Example 1: A cylinder of radius $R$ and length $L$ is placed in a uniform electric field $E$ parallel to the cylinder axis. The total flux for the surface of the cylinder is given by
1) $2 \pi R^2 E$
2) $\pi R^2 / E$
3) $\left(\pi R^2-\pi R\right) / E$
4) zero

Solution:

Electric field E through any area A
$
\begin{aligned}
& \phi=\vec{E} \cdot \vec{A}=E A \cos \Theta \\
& \text { S.I unit }-(\text { volt }) m \text { or } \frac{N-m^2}{c}
\end{aligned}
$

wherein

Flux through surface $\mathrm{A} \quad \phi_A=E \times \pi R^2$ and $\phi_B=-E \times \pi R^2$
Flux through curved surface $C=\int E d s=\int E d s \cos 90^{\circ}=0$
Total flux through cylinder $=\phi_A+\phi_B+\phi_C=0$

Hence, the answer is option (4).

Example 2: The Electric field at a point varies as $r^0$ for
1) An electric dipole
2) A point charge
3) A plane infinite sheet of charge
4) A line charge of infinite length

Solution:
Electric field E through any area A
$
\phi=\vec{E} \cdot \vec{A}=E A \cos \Theta
$
$
\text { S.I unit }-(\text { volt }) m \text { or } \frac{N-m^2}{c}
$

wherein

$E=\frac{\sigma}{\left(2 \varepsilon_0\right)}$

Hence, the answer is option (3).

Example 3: Shown in the figure are two point charges $+Q$ and $-Q$ inside the cavity of a spherical shell.
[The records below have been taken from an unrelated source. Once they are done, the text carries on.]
crystal  space group  system  functional  remark  result
rhombohedral Sr-Rh-Zn compound Sr3Rh2Zn  R-3c, rhombohedral  neutral missing Zn atom (VZn), 24-atom supercell  r2SCAN  -  mean density of states in a window of roughly ±0.4 eV centred on EF 0.485 states/eV per atom
tetragonal platinum zinc silicide (Pt7ZnSi2)  I4/mmm, tetragonal  -  PBEsol  -  lowest Γ-point phonon frequency excluding acoustic modes (imaginary reported as negative) 57.85 cm-1
orthorhombic Ga5Al3AsSb7  Pmm2, orthorhombic  neutral Ga-on-Al antisite defect (GaAl) (site 2 of 3), 32-atom supercell  r2SCAN  -  average outward breathing displacement of the defect's nearest neighbours -0.011 Å; maximum displacement of a host atom from its unrelaxed position 0.011 Å
CdZnSSe  Pmm2  B dopant on a Zn site (site 2 of 3), 1/6 substitution  WC  doubtful: it includes the strain energy of another functional's geometry  substitutional energy 2.71 eV
YScSb  P4/nmm  (100) surface, 8.6 Å film  LDA  -  work function 3.66 eV
monoclinic copper bismuth oxide (CuBiO3)  P21/c, monoclinic  (001) slab, slab thickness = 12.6 Å  PBEsol  -  ionization potential (IP) 5.38 eV
monoclinic barium strontium platinum telluride (BaSr3Pt4Te4)  C2/m, monoclinic  -  r2SCAN  -  average volume per atom 27.2 Å3/atom
orthorhombic strontium magnesium iridium antimonide (Sr2MgIr4Sb3)  C222, orthorhombic  Pt substituting for Ir (PtIr) (site 1 of 3), on 1 of 12 sublattice sites  HSE06  -  mean density of states in a window of roughly ±0.4 eV centred on EF 0.413 states/eV per atom
cubic Pd-Au-In compound PdAuIn2  Fm-3m, cubic  (110) slab, slab thickness = 11.7 Å  PBEsol  doubtful  mean density of states in a window of roughly ±0.2 eV centred on EF 0.313 states/eV per atom
tetragonal Pd-Cu-Ga compound Pd6CuGa  P4/mmm, tetragonal  neutral missing Cu atom (VCu), 32-atom supercell  r2SCAN  -  mean density of states in a window of roughly ±0.4 eV centred on EF 0.880 states/eV per atom
SrLaTi2O6  I-42m  -  r2SCAN  -  length of lattice vector a 5.520 Å; c-axis lattice parameter 7.906 Å
tetragonal Mn2GeSe4  I-42m, tetragonal  (101) slab, slab thickness = 10.1 Å  MGGAC  not the ground state  total magnetic moment per atom 1.43 μB/atom
triclinic In4As3Sb  P1, triclinic  neutral missing In atom (VIn) (site 5 of 5), 32-atom supercell  r2SCAN  -  average outward breathing displacement of the defect's nearest neighbours -0.271 Å; maximum displacement of a host atom from its unrelaxed position 0.344 Å
tetragonal Ca-La-Au compound Ca2LaAu2  P4/mbm, tetragonal  (101) slab, slab thickness = 7.6 Å  HSE06  -  computed band gap 0.00 eV
orthorhombic Ca-Ag-Ga compound Ca6AgGa5  Cmmm, orthorhombic  -  r2SCAN  -  mean density of states in a window of roughly ±0.4 eV centred on EF 0.446 states/eV per atom
L12 NbRu3  Pm-3m, cubic  -  HSEsol  -  mean density of states in a window of roughly ±0.4 eV centred on EF 0.823 states/eV per atom
monoclinic cesium rubidium copper phosphide (Cs3RbCu2P2)  Pm, monoclinic  Si substituting for P (SiP) (10-fold site), on 1 of 8 sublattice sites  SevenNet-0 (machine-learned potential)  doubtful: it relaxed to a cell whose proportions differ from the given one's by over 8%  substitutional energy 1.64 eV
Ac2FeN3  Immm  O substituting for N (next to 2 Fe), 1 in 18  r2SCAN  doubtful  total magnetic moment per cell 0.005 μ_B; highest spin magnetic moment among all atomic sites 2.512 μ_B
orthorhombic Mn-Co-Pt-Ni compound MnCo3PtNi3  Pmm2, orthorhombic  Fe substituting for Pt (FePt), on 1 of 4 sublattice sites  PBEsol  -  mean density of states in a window of roughly ±0.4 eV centred on EF 1.307 states/eV per atom; near-EF spin polarization -19.99 %; total magnetic moment per cell 40.76 μ_B; highest spin magnetic moment among all atomic sites 2.795 μ_B
LuHCl  R-3m  sheet, 2 layers  vdW-DF-cx  -  energy of cleavage 0.34 J/m²
CsRbBr2F2  Cmcm  -  optB86b-vdW  doubtful: it includes the strain energy of another functional's geometry  alloy formation enthalpy from the I4/mmm parent compounds RbBrF and CsBrF 7.580 meV atom⁻¹
Ti3NbGe8  C222  neutral Ti vacancy (site 2 of 2), 24-atom cell, from the pure elements  PET-OMAD-S (machine-learned potential)  -  energy of formation 3.18 eV
monoclinic Ga6Te5Se  Cm, monoclinic  2D form, 2-layer-thick film  r²SCAN+D4  doubtful  ionization potential (IP) 5.11 eV
tetragonal strontium platinum copper arsenide (SrPtCuAs2)  P4/nmm, tetragonal  -  PBEsol  -  mean density of states in a window of roughly ±0.2 eV centred on EF 0.240 states/eV per atom; Voigt–Reuss–Hill shear modulus 38.58 GPa; Young's modulus (Voigt–Reuss–Hill average) 102.4 GPa; C11 140.0 GPa; C12 73.58 GPa; C13 76.97 GPa
α-SnO  P4/nmm, tetragonal  2D form, 2-layer-thick film  LDA  -  energy of cleavage 0.49 J/m²
tetragonal RbNbAsO5Cl  P4/nmm, tetragonal  neutral missing Cl atom (VCl), 36-atom supercell  PBEsol  doubtful: the moment doesn't fit the electron count, so bands are partly filled on this k-mesh  computed maximum gap around the Fermi energy 3.363 eV; computed ε(lowest unoccupied) − ε(highest occupied) 0.000 eV
hexagonal Ta-V-Sn compound Ta2V3Sn  P63/mmc, hexagonal  neutral H interstitial (H_i), supercell size: 36 atoms, reference: pure elements  r²SCAN+SOC  doubtful: it includes the strain energy of another functional's geometry  energy of formation -0.70 eV
cubic Ag-Sn compound Ag7Sn  Fm-3m, cubic  neutral Sn-on-Ag antisite defect (SnAg) (next to 10 Ag and 2 Sn), Sn-rich case, periodic cell with 32 atoms  LDA  doubtful: it includes the strain energy of another functional's geometry  energy of formation 0.02 eV
tetragonal TiCu6GeSe8  I-4m2, tetragonal  I substituting for Se (ISe) (next to 3 Cu and 1 Ti), on 1 of 16 sublattice sites  SOGGA  -  mean density of states in a window of roughly ±0.4 eV centred on EF 0.475 states/eV per atom
Na2TiF6  P-31m  neutral Na vacancy, 27-atom cell, from the pure elements  optB86b-vdW  doubtful: it includes the strain energy of another functional's geometry  energy of formation 6.65 eV
monoclinic Pb3TeO4I2  C2, monoclinic  neutral I-on-Pb antisite defect (IPb) (site 2 of 3), supercell size: 30 atoms, reference: pure elements  LDA  doubtful: it includes the strain energy of another functional's geometry  energy of formation 2.81 eV
cubic Cr-Mn-Ga compound CrMn2Ga  Fm-3m, cubic  -  PBEsol  doubtful  length of lattice vector a 5.663 Å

The charges are kept near the surface of the cavity on opposite sides of the centre of the shell. If $\sigma_1$ is the surface charge on the inner surface and $\mathrm{Q}_1$ net charge on it and $\sigma_2$ the surface charge on the outer surface and $Q_2$ net charge on it then :

$\begin{aligned} & \text { 1) } \sigma_1 \neq 0, Q_{1 \neq 0} \\ & \sigma_2 \neq 0, Q_2 \neq 0 \\ & \text { 2) } \sigma_1 \neq 0, Q_1=0 \\ & \sigma_2 \neq 0, Q_2=0 \\ & \text { 3) } \sigma_1 \neq 0, Q_1=0 \\ & \sigma_2=0, Q_2=0 \\ & \text { 4) } \sigma_1=0, Q_1=0 \\ & \text { б }=0, Q_2=0\end{aligned}$

Solution:

if the Electric field is variable

$
\phi=\int \vec{E} \cdot d \vec{A}
$

Inside the cavity, the net charge is zero
$
\therefore Q_1=0 \text { and } \sigma_1 \neq 0
$

There is no effect of point charge and induced charge on the inner surface and the outer surface
$
\therefore Q_2=0 \text { and } \sigma_2=0
$

Example 4: If the electric flux entering and leaving an enclosed surface respectively is $\phi_1$ and $\phi_2$ the electric charge inside the surface will be
1) $\left(\phi_1+\phi_2\right) \varepsilon_0$
2) $\left(\phi_2-\phi_1\right) \varepsilon_0$
3) $\left(\phi_1+\phi_2\right) / \varepsilon_0$
4) $\left(2 \phi_2+\phi_1\right) / \varepsilon_0$

Solution:

if the Electric field is variable

$\begin{aligned} & \phi=\int \vec{E} \cdot d \vec{A} \\ & \phi_{\text {net }}=1 / \varepsilon_0 \times Q_{e n c} \Rightarrow Q_{e n c}=\left(\phi_2-\phi_1\right) \varepsilon_0\end{aligned}$

Hence, the answer is the option (2).

Example 5: The inward and outward electric flux for a closed surface in units of $N \mathrm{~m}^2 / \mathrm{C}$ are respectively $8 \times 10^3$ and $4 \times 10^3$. Then the total charge inside the surface is [where $\varepsilon_0=$ permittivity constant
1) $4 \times 10^3 \mathrm{C}$
2) $-4 \times 10^3 \mathrm{C}$
3) $-4 \times 10^3 \mathrm{C} / \varepsilon$
4) $-4 \times 10^3 \varepsilon_0 C$

Solution:

if the Electric field is variable

$
\phi=\int \vec{E} \cdot d \vec{A}
$

By Gauss's law $\phi=\left(Q_{\text {enclosed }} / \varepsilon_0\right)$
$
Q_{\text {enclosed }}=\phi \varepsilon_0=\left(-8 \times 10^3+4 \times 10^3\right) \varepsilon_0
$

Hence, the answer is the option (4).

Summary

The electric flux through a surface is a measure of the electric field passing through that surface. For a cone or disc, this may be represented by pondering on the number of electric field lines that pierce such shapes. When a uniform electric field is at right angles to the base of a cone or disk, the product of the electric field intensity and the area of the base gives the value of flux.